The Electronic Transactions Association maintains that Visa Inc. did not give the acquiring industry sufficient notice of the new Fixed Acquirer Network Fee, but the card brand says it did.
In a March 7 letter to Visa’s chairman, Joseph Saunders, the Washington-based association complained of having just 36 working days to adjust to the fee’s technical requirements and public-relations fallout.
The letter’s 17 signers asked the card brand to provide guidance on the fee and push back the April 1 starting date until the industry had 90 days to interpret the guidance.
In a letter ISO&Agent Weekly obtained March 12, Saunders responded to the association, assuring its 450 member-companies the notification time was appropriate.
The association did not question Visa’s right to impose the levy, but it opposed the timing, says Greg Cohen, head of the association’s industry relations committee and president of U.S. operations at Toronto-based Moneris Solutions.
“We believe the brands should price as they want. It’s a free marketplace,” Cohen tells ISO&Agent Weekly. “But they should give our members a chance to implement the necessary technology and to communicate the situation to our merchants.”
Transaction processors have to make more technical changes to add a fee than to raise or lower an established fee, he notes. At the same time, ISOs and financial institutions are scurrying to meet contractual obligations to notify merchants of the fee and to tell third-party processors how they want to handle the change, Cohen says.

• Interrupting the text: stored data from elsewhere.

Relaxed structures: CoAl

In CoAl, a fraction x of the Al atoms was replaced by Fe. Every composition used one cell of 6 atoms with 3 of these sites, and the atoms and the lattice relaxed.

Co3Al2Fe (P-3m1), spin-polarized, relaxed in PBE (VASP):
{"group": "P-3m1", "cell": {"a": 4.022, "c": 4.948}, "sites": [["Al", "2d", "1/3", "2/3", 0.3303], ["Co", "1b", 0, 0, 0.5], ["Co", "2d", "1/3", "2/3", 0.8369], ["Fe", "1a", 0, 0, 0]]}

Co3AlFe2 (P-3m1), spin-polarized, relaxed in PBE (VASP):
{"group": "P-3m1", "cell": {"a": 4.022, "c": 4.954}, "sites": [["Al", "1a", 0, 0, 0], ["Co", "1b", 0, 0, 0.5], ["Co", "2d", "1/3", "2/3", 0.8246], ["Fe", "2d", "1/3", "2/3", 0.3278]]}

CoFe (R-3m), spin-polarized, relaxed in PBE (VASP):
{"group": "R-3m", "cell": {"a": 4.017, "c": 4.926}, "sites": [["Co", "3b", 0, 0, 0.5], ["Fe", "3a", 0, 0, 0]]}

ISOs also have to perform complex analysis, decide whether to mark up the fee, teach employees how to handle the fee, and possibly hire help-desk workers to prepare for an expected avalanche of phone calls from merchants questioning or complaining about the fee, he contends.
Visa informed acquirers of the fee Feb. 9, just 36 working days before the deadline, according to the letter the association sent Saunders.
In “guiding principals” published early last year, the association asked the brands for at least 90 days’ notice of pricing changes. The letter to Saunders said association members found it difficult “to digest” what the signers called Visa’s “lack of regard.”
In his reply, Saunders said the card brand used a Visa Business News update published on July 28, 2011 to inform acquirers of plans to introduce the new variable fees. On Sept. 1, 2011, Visa used the same channel to publish a guide detailing the fee structure and reporting requirements, Saunders wrote.
“We have provided acquirers a nine-month window to test the Operating Certificate reporting process to ensure a seamless implementation well ahead of the April deadline,” the letter said. “In fact, the overwhelming majority of Visa acquirers provided data in January demonstrating readiness to implement the new structure.”
Visa issued the rates for the new fee on Feb. 9, Saunders added.
“We have engaged clients individually–many of them representing the ETA’s board member institutions–to discuss these important changes and provide assistance with process and implementation,” Saunders wrote.
As it now stands, merchant acquirers processing card-present transactions (except fast-food restaurants) will pay $2 per month per location for up to three locations, and up to $65 per location for more than 4,000 locations, according to reports.
Merchant acquirers processing high-volume card-present transactions will pay $2.90 per month per location for up to three locations, scaling up to $85 per location for merchants with more locations.
For acquirers processing “customer-not-present” transactions (excluding fast-food restaurants), monthly fees will begin at $2 for the smallest merchants, rising to $15 monthly for merchants with monthly gross sales of $8,000 to $39,000 a month. The fixed fee will scale up to $40,000 per month for merchants with more than $400 million in monthly gross sales.